Singers: The Girls from Motown
One midsummer eve in a Negro-ghetto backyard in Detroit, Diana Ross, then 14, Mary Wilson, 14, and Florence Ballard, 15, made their first profession al appearance. They sang Your Cheat ing Heart, and afterward they passed the hat. The take: "Darn near $3," says Diana's mother. Last week at Manhattan's Copacabana, home range of the big names (Sinatra, Dean Martin), where the big beat is seldom heard, the same rock-'n'-roll trio was doing turn-away business. Diana, Mary and Florence now call themselves the Supremes, and the take is $5,000 a performance.
And their Copa runneth over. The Supremes were nationwide headliners last week on the Ed Sullivan TV show and this week will be on the Sammy Davis Jr. show. Their latest record, My World Is Empty Without You, rose to No. 5 on the Billboard "Hot 100," with plenty of thrust in reserve. If it keeps climbing, it could become the Supremes' seventh release in a row to make No. 1. "You know," burbled Diana, now 21, "we used to get excited about the Apollo [a Harlem vaudeville house]. We never even thought about the Copa. The first night I sang there, I just started laughing and couldn't stop. It must have been because I was so happy."
Hiphazard Impresario. Diana, Mary and Florence were all neighbors in Detroit's dreary Brewster Housing Project. "We were eatin'," recalls Mrs. Ross, "and that's pretty good. In the project you got along according to how many children you had. There was twelve in Florence's family, there was three in Mary's, and there was six in ours. So Mary was the best off, Florence the worst, and we were in the middle." Introduced to each other by a smalltime promoter, the girls were soon singing at neighborhood hops, block and basement parties. "I used to get whipped every night for going to those parties," recalls Diana, "but I always went. We sang because we loved to sing. We wanted to work, to do a show, any show. We didn't care if we got paid." Adds Mary: "We usually didn't."

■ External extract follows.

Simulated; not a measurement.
{"formula": "ZrAgAuIn", "space_group": "F-43m", "property": "relaxed structure and formation energy", "method": {"name": "r²SCAN", "program": "our DFT code", "known_error": "On alloys and other crystals with few anions or none in our tests, it missed measured formation enthalpies by 0.05 eV per atom and volumes by 1.5% on average. Its competing phases and elements may have used any of our builds. Put on one zero, their energies agreed within 0.13 meV per atom in nine of ten, but about one magnetic run in fifty ended in another state."}, "notes": ["A learned potential took the relaxation's first steps, and DFT finished it. No distortion of lower symmetry was looked for, except any that an order of spins or orbitals brings, so the crystal may be unstable against one.", "The values with spin–orbit coupling rest on a further run, with no atom moved. All the others leave it out. In our tests on six compounds, our DFT code and VASP differed by 0.01 eV per atom on average in the coupling's effect on the formation energy.", "The hull is built from a list of measured and predicted phases of these elements, in the same method. Most of those were relaxed by a learned potential and then loosely by DFT, which in a few left the potential's cell as it was.", "In our tests the cohesive energies of 22 transition metals missed by 0.4 eV per atom on average, and a compound carries its elements' errors in proportion.", "The states at the Fermi level are averaged over about 0.1 eV.", "The formation energy is relative to ω-Zr (lower in r²SCAN than its usual form), fcc Ag, fcc Au and tetragonal In.", "Our list of phases has no other structure of this formula, so none was compared."], "values": {"formation_energy_eV_per_atom": -0.351, "energy_above_hull_meV_per_atom": 112, "cohesive_energy_eV_per_atom": 3.95, "band_gap_eV": 0.0, "states_at_fermi_level_per_eV_per_atom": 0.36, "unenhanced_sommerfeld_coefficient_mJ_per_K2_per_mol_of_atoms": 0.85, "density_g_per_cm3": 10.99, "volume_Å3_per_atom": 19.31, "magnetic_order": "none", "formation_energy_with_spin_orbit_eV_per_atom": -0.366, "band_gap_with_spin_orbit_eV": 0.0, "states_at_fermi_level_with_spin_orbit_per_eV_per_atom": 0.36, "dimensions_of_bonding": 3, "is_polar": false, "nearest_neighbours_Å": {"Ag–In": 2.93, "Au–In": 2.93, "Zr–Ag": 2.93}, "neighbours": {"Zr": "4 Ag at 2.93 Å, 4 Au at 2.93 Å and 6 In at 3.38 Å", "Ag": "4 Zr at 2.93 Å, 4 In at 2.93 Å and 6 Au at 3.38 Å", "Au": "4 In at 2.93 Å, 4 Zr at 2.93 Å and 6 Ag at 3.38 Å", "In": "4 Ag at 2.93 Å, 4 Au at 2.93 Å and 6 Zr at 3.38 Å"}, "lowest_mixture_of_other_formulas": [{"formula": "ZrAuIn", "space_group": "F-43m", "share_of_atoms": 0.75, "formation_energy_eV_per_atom": -0.617, "structure_is_from": "the Materials Project"}, {"formula": "Ag", "share_of_atoms": 0.25}], "energy_above_that_mixture_meV_per_atom": 112}, "structure": {"cell": {"a": 6.76}, "sites": [["Zr", "4a", 0, 0, 0], ["Ag", "4c", 0.25, 0.25, 0.25], ["Au", "4d", 0.75, 0.75, 0.75], ["In", "4b", 0.5, 0.5, 0.5]], "relaxed_in": "r²SCAN", "before_relaxation": {"source": "a calculated one from the Open Quantum Materials Database", "space_group": "F-43m", "cell": {"a": 6.81}, "sites": [["Zr", "4a", 0, 0, 0], ["Ag", "4c", 0.25, 0.25, 0.25], ["Au", "4d", 0.75, 0.75, 0.75], ["In", "4b", 0.5, 0.5, 0.5]]}}, "notes_on_the_results": {"notes": ["No lower state came from starting with parallel or opposed spins."]}, "run_times": {"relaxation_and_ground_state": ["The learned potential PET-MAD, first guess at the structure, which DFT may not use (4 atoms): 17 s on 4 vCPUs (AMD EPYC).", "Our DFT code, r²SCAN single point, 8 runs: from 5 s (4 atoms, 5×5×5 k-mesh, spin-polarised) to 18 s (8 atoms, 256 k-points, spin-polarised, light settings) on 4 vCPUs (AMD EPYC), summing to 66 s.", "Our DFT code, r²SCAN relaxation, 2 runs (4 atoms): 7 s (8×8×8 k-mesh, 4 steps) and 16 s (14×14×14 k-mesh, 3 steps) on 4 vCPUs (AMD EPYC).", "Our DFT code, r²SCAN single point with band energies (4 atoms, 8×8×8 k-mesh, bands at 108 k-points): 9 s on 4 vCPUs (AMD EPYC).", "Our DFT code, r²SCAN single point with density of states (4 atoms, 12×12×12 k-mesh): 10 s on 4 vCPUs (AMD EPYC).", "Our DFT code, r²SCAN+SOC single point with density of states (4 atoms, 12×12×12 k-mesh): 11 s on 16 vCPUs (AMD EPYC).", "Together these used 11 vCPU-minutes."]}}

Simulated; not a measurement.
{"formula": "Ag2VCl6", "space_group": "P2_1/c", "property": "magnetic ordering temperature, exchange couplings and magnons", "method": {"name": "r²SCAN+U+rVV10 (U = 1 eV on V) fit to collinear orders' energies, with a classical Monte Carlo", "program": "The DFT code and UppASD 6.0.2", "known_error": "On oxides and fluorides with a U it was mostly too low, and came within a quarter of the measured ordering temperature for 7 of 9 in our first test but only 1 of 11 in a second, where it gave 0.1 to 2 times the measured one, and it was far too high for a ferromagnetic iodide."}, "notes": ["The couplings are from the energies of collinear orders, with the relaxed crystal held. 17 runs were made, in cells of up to 36 atoms. The k-meshes have 30 to 60 points.", "The magnons are from linear spin-wave theory without anisotropy.", "The Curie–Weiss temperature is much rougher than an ordering temperature, and can have the wrong sign where couplings compete.", "A coupling's neighbours are the number of such pairs that an atom of its first site has, on average.", "With the same couplings, quantum spins S would have mean-field and Curie–Weiss temperatures (S + 1)/S times as large as these classical ones.", "With a U the couplings and magnons may still be too strong. Classical spins order too low, which can hide that in the temperature.", "The remaining notes are on the crystal's structure and ground state.", "In our tests on five chlorides and bromides, the gap in r²SCAN with a U was up to 1.5 eV too narrow.", "r²SCAN+U+rVV10 can choose the wrong magnetic order, or give one to a crystal that really has none.", "A U can give moments to a compound with one d electron that really has none, as it does the metal SrVO₃, and VO₂, whose ions really pair."], "caution": "Some of these results are doubtful; see the notes after them.", "structure": {"cell": {"a": 6.294, "b": 6.56, "c": 11.347, "beta": 124.69}, "sites": [["Ag", "4e", 0.2173, 0.0773, 0.747], ["V", "2a", 0, 0, 0], ["Cl", "4e", 0.1141, 0.203, 0.4423], ["Cl", "4e", 0.2388, 0.6852, 0.4371], ["Cl", "4e", 0.3617, 0.0325, 0.2362]], "relaxed_in": "r²SCAN+U+rVV10 (U = 1 eV on V)", "starting_structure": "a calculated one from the Alexandria database"}, "values": {"curie_temperature_K": 24, "mean_field_temperature_K": 30, "curie_weiss_temperature_K": 30, "model_keeps_the_order": true, "magnon_bandwidth_meV": 21, "spin_wave_stiffness_meV_Å2": 107, "exchange_stiffness_pJ_per_m": 0.22, "mean_spins_with_what_they_induce_μB": {"V": 1.0}, "chief_couplings": [{"pair": "V–V", "distance_Å": 6.29, "neighbours": 2, "J_meV": 0.8}, {"pair": "V–V", "distance_Å": 6.47, "neighbours": 4, "J_meV": 0.62}, {"pair": "V–V", "distance_Å": 6.56, "neighbours": 2, "J_meV": 0.62}, {"pair": "V–V", "distance_Å": 6.56, "neighbours": 4, "J_meV": 0.59}]}, "ground_state": {"method": "r²SCAN+U+rVV10", "program": "dft", "energy_above_hull_meV_per_atom": 22, "magnetic_order": "ferromagnetic"}, "notes_on_the_results": {"notes": ["They are fitted to E = −Σ J e·e over pairs of unit vectors, so a positive J favours parallel spins. There are 6 couplings, out to 9.3 Å, which take in those of longer bonds. Of the couplings, 2 are too small to tell from none, and taken as none. The fit has no separate term for one bond within that reach, at 9.09 Å, so its coupling is either missing or taken in by others. The fit misses the energies by 0.04 meV per spin, where those energies span 5.3 meV per spin.", "All of one atom's couplings add up to: V +7.69 meV.", "In the model this order is stable against every small turn, so no spiral, canting or other order lies lower.", "The remaining notes are on the crystal's structure and ground state.", "The crystal's relaxation moved far from the starting structure."]}, "run_times": {"this_property": ["r²SCAN+U+rVV10 single point, 17 runs (spin-polarised): from 20 s (18 atoms, 60 k-points) to 91 s (36 atoms, 36 k-points) on 16 vCPUs (Intel Xeon), summing to 15 min.", "UppASD, classical Heisenberg Monte Carlo temperature scan with the model's ground state and spin waves (2 spins and 12 couplings per cell, supercells of some thousands of spins): 47 s on 16 vCPUs (AMD EPYC).", "Together these used 4.3 vCPU-hours."]}}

In 1960 they made their first bid for a recording contract with Berry Gordy, the hiphazard impresario of Detroit's Motown* Record Co. "They seemed like just three skinny teen-age girls," he remembers. "I told them to go back to school." Back they went, but in her junior-year Diana wangled work with Gordy as an assistant to his secretary. "I didn't know anything about being a secretary," says Diana, "and I used to sing every time he opened his inner door." She was fired within two weeks, but did manage to land the girls some recording jobs in a background chorus. One day after school, they dropped in to tell Gordy he owed them some back pay. The ensuing conversation led to the audition and the contract that was to make Berry the U.S.'s largest producer of 45-r.p.m. records last year.
No Strains. The sound of the Supremes is a blend of gospel and rock, Detroit Symphony strings and Willow Run blues, which even the girls can't describe. "Maybe the Motown sound is just love and warmth," says Mary. "Like a family, we all work together, fight and kiss all day long. You see someone you haven't seen in an hour, and you've got to hug and kiss."